Save Barnet Libraries!
As soon as this picture popped into my inbox, I knew I had to share it. Both my children were born in Barnet. For some years I also worked in the London Borough of Barnet with children who found reading difficult. That was about forty years ago and I took it for granted that there were local libraries across Barnet containing treasure troves of books for children. For young readers who struggled with squiggles on a page, it was only a matter of time before we found the keys that opened the doors for them into the exciting world of books.

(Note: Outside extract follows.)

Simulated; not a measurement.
{"formula": "La9Mg5Ni4", "space_group": "P4/mmm", "property": "optical response and colour of a metal", "method": {"name": "r²SCAN", "program": "dft", "known_error": "In our tests on 21 metals, its reflectance near 633 nm missed the measured one by 4 percentage points in the median, but by 19 to 28 in copper, TiN and AuAl₂, and in an earlier test by 38 in VN."}, "notes": ["The spectrum is that of independent particles, without local fields or spin–orbit coupling. The free electrons' damping isn't calculated, but taken as 0.1 eV. The transitions between bands are smeared by 0.1 eV, and their lifetimes, which would smooth peaks and dips, are left out.", "A reflectance is a flat surface's at normal incidence, and the colour is that of its mirror reflection in daylight. They and ε are means over polarisations. The film is free-standing and has that mean ε, and the sunlight is AM1.5G. The sphere is far smaller than the wavelength, and a value for a range is a mean over photon energy.", "r²SCAN misplaces the f levels of La, so the transitions from or to them are unreliable.", "The lowest plasmon is taken as the first energy at which ε₁ rises through zero with an ε₂ under 2, or under 5 if that zero is sharp. The strongest peak of energy loss can lie far higher. Over 8 eV ε₁ often grazes zero, so the plasmon can be many eV wide, and another zero could have counted. Its energy hasn't been tested against measurement."], "values": {"unscreened_plasma_energy_of_free_electrons_eV": 2.18, "least_unscreened_plasma_energy_over_polarisations_eV": 1.82, "polarisation_of_plasmon_and_onset": "along c", "lowest_plasmon_eV": 10.95, "interband_onset_eV": null, "reflectance_percent": {"450 nm": 52, "550 nm": 57, "633 nm": 58, "650 nm": 59}, "permittivity_at_633_nm": {"ε1": -5.5, "ε2": 17}, "interband_ε2": {"0.5 eV": 94, "0.75 eV": 63, "1 eV": 35, "1.25 eV": 29, "1.5 eV": 23, "2 eV": 17, "3 eV": 11, "5 eV": 4.5}, "plasmonic_quality_−ε1/ε2_at_633_nm": 0.32, "colour_CIELAB": {"L*": 80, "a*": 0, "b*": 4, "C*": 4}, "sunlight_absorbed_by_an_opaque_piece_percent": 38, "daylight_through_a_10_nm_film_percent": 28, "width_of_hyperbolic_range_eV": 0.0, "absorption_of_a_small_sphere_in_water_um2_per_um3": {"400 to 700 nm": 20, "700 to 1350 nm": 5.4}, "mean_interband_ε2_from_800_to_2500_nm": 45}, "structure": {"cell": {"a": 11.339, "c": 3.868}, "sites": [["La", "1a", 0, 0, 0], ["La", "4k", 0.319, 0.319, 0.5], ["La", "4m", 0.2811, 0, 0.5], ["Mg", "1c", 0.5, 0.5, 0], ["Mg", "4n", 0.1416, 0.5, 0], ["Ni", "4j", 0.1915, 0.1915, 0]], "relaxed_in": "r²SCAN", "starting_structure": "a guess, made by putting other elements into another crystal's structure, and relaxing or resizing it with learned potentials"}, "ground_state": {"method": "r²SCAN", "program": "dft", "energy_above_hull_meV_per_atom": 28, "magnetic_order": "none"}, "notes_on_the_results": {"notes": ["The free electrons' plasma energy is 2.18 eV (1.8 across c and 2.8 along c). The plasmon is given for light polarised along c, where the crystal conducts best. With the transitions between bands, the lowest plasmon lies at 10.95 eV, where that polarisation's ε₁ rises through zero and ε₂, with the free electrons' part, is 0.46.", "For light polarised along c, the ε₂ of the transitions between bands is already over 1 at 0.3 eV, the lowest energy that is looked at, so no onset is given. A clear window, in which it stays under 1 just above the plasmon, is looked for only where the plasmon lies under 5 eV.", "The absorption of a small sphere of it in water has no strong, clear peak between 0.5 and 5 eV, but rises to 118 μm² per μm³ by 5 eV. The sphere's plasmon needs ε₁ near −3.5 and a small ε₂."]}, "run_times": {"this_property": ["r²SCAN single point with independent-particle optics (18 atoms, 126 k-points, 63-point k-mesh for the optics, 376 bands, k·p interpolation between the k-points): 3.2 min on 4 vCPUs (AMD EPYC)."]}}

But in this picture, taken by a friend just a few days ago, here are children and families demonstrating to SAVE BARNET LIBRARIES. The man on the right, doing a jig to the drums, is none other than the children's author Alan Gibbons. For the last few years Alan has been speaking out, loudly and clearly, against the dangers of libraries being closed and of professional librarians losing their jobs. This is what he wrote last year in a campaign to save eleven local libraries in Liverpool:
"Books open doors of the imagination, doors of opportunity - but not everybody can buy books. Figures show that one in three children in the UK do not own a book - if you close libraries those children cannot borrow books either. Young families, schoolchildren, students, the elderly, disabled, unemployed and many more people use and love the threatened Liverpool libraries - what will they do once they are gone?"

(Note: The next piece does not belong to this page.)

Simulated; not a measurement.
{"formula": "MnPd3Cu", "space_group": "C2/c", "property": "altermagnetism and spin splitting", "method": {"name": "r²SCAN", "program": "dft", "known_error": "Its classing of a given order agreed with a second analysis for all 137 antiferromagnets in our tests, so it is as sure as the calculated order and structure."}, "notes": ["These values belong to the calculated collinear order, which may well not be the real one, and another order would have others.", "In the calculated order, spins are parallel out to 3.95 Å, and opposed in all of the Mn–Mn pairs at 4.59 Å and in half at 4.80 Å. The real crystal's pattern can be another.", "The remaining notes are on the crystal's structure and ground state.", "r²SCAN can give a metal moments that are too large, or that the real one lacks, and can choose the wrong order."], "caution": "The crystal's structure or ground state is in some doubt; see the notes after the results.", "values": {"is_altermagnet": false, "largest_spin_moment_within_a_sphere_μB": 4.12}, "structure": {"cell": {"a": 4.591, "b": 14.01, "c": 4.586, "beta": 104.76}, "sites": [["Mn", "4e", 0, 0.1505, 0.25], ["Pd", "4e", 0, 0.5531, 0.25], ["Pd", "4e", 0, 0.7487, 0.25], ["Pd", "4e", 0, 0.944, 0.25], ["Cu", "4e", 0, 0.3514, 0.25]], "relaxed_in": "r²SCAN", "starting_structure": "a calculated one from the Alexandria database"}, "ground_state": {"method": "r²SCAN", "program": "dft", "energy_above_hull_meV_per_atom": 31, "magnetic_order": "antiferromagnetic"}, "notes_on_the_results": {"notes": ["It isn't an altermagnet, since a translation takes one spin's atoms to the other's, which makes the two spins' bands the same at every k-point. None of the orders that were searched is one.", "The remaining notes are on the crystal's structure and ground state.", "A non-collinear magnetic order, of which none was calculated, is likely to be lower."]}}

I agree with every word. Libraries are not a luxury. Or are we to go back to the age when literacy and literature were only for the wealthy? Go to any National Trust or English Heritage great house and you will find it contains a large library. Andrew Carnegie (after whom the Carnegie Medal for Children's Literature is named) was born in a humble cottage in Scotland and, having made a fortune as an industrialist in America , gave much of this to develop educational and cultural institutions, including public libraries. Why? Because he understood that books open doors of the imagination, doors of opportunity - but not everybody can buy books.
Let's hope that Barnet's councillors will hold on to their senses and recognise the true value of their precious libraries. To quote Alan again, what will they do once they are gone?